First and foremost we have been unable to get the generator running. We knew there was a problem with the injection pump and we had it rebuilt, but the generator still won't start.
Because our refrigeration only runs on 110, this means we have no refrigeration; only ice. Finding it, hauling it back to the boat, loading it into the box, and wedging small amounts of food on top of it really limits our food choices. But this is the Bahamas and food choices are already quite limited, so it's not that big a deal.
Our watermaker is also powered by the generator, so no watermaker either. No more daily fresh water showers. Instead we bathe in the sea and use lots of deodorant.

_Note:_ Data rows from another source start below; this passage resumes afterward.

Simulation summary

tetragonal NiCu4 (No. 87), +1.2% biaxial strain parallel to (001) by r²SCAN+rVV10 → volume 11.1 Å3/atom
rhombohedral Ag6N2O6SeS (No. 146) by AM05 → volume 14.8 Å3/atom
Be2Zn4S5Se (P3m1) by PBEsol → volume 18.0 Å3/atom
rhombohedral InS (indium monosulfide) (No. 160), -3.6% biaxial strain parallel to (0001) by PET-MAD-S 1.6+D3(BJ) (machine-learned potential) → volume 24.9 Å3/atom [experiment: unstrained InS (Pnnm): volume 23.29 Å³/atom (diffraction)]
orthorhombic Sc3Hf2AlRh6 (No. 71) by r2SCAN → volume 16.3 Å3/atom
delafossite cuprous ferrite by HISS → volume 11.3 Å3/atom [experiment: volume 11.41 Å³/atom (diffraction)]
orthorhombic B2NP (No. 31), uniaxial strain ε = -1.5% along [010] by GFN1-xTB (tight binding) → volume 8.7 Å3/atom
monoclinic Ba2Ga2O5 (No. 12) by SevenNet-l3i5 (machine-learned potential) → volume 15.6 Å3/atom
ScAlTa2O8 (Imm2) by r2SCAN → volume 11.1 Å3/atom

On our last passage the nut fell off the gooseneck pin and the front of the boom flopped down onto the dodger. We were able to lift the boom with a spare halyard and get the pin back in within minutes, but now the fabric is scuffed up and the paint is damaged on the boom.
And just today we noticed that the dinghy transom is coming apart from the pontoons. It's not even two years old! We'll contact Zodiac and ask their advice and try to patch it up in Georgetown.
When we were hit by lightning last August in the San Blas, we lost our wind indicator (and a lot of other stuff too) and that's never been replaced.
So now we guess at the wind speed, pay for water in 5 gallon jugs, drink warm beer, eat moldy cheese, probably stink a bit, and we just might be swimming ashore soon. Isn't cruising glamorous?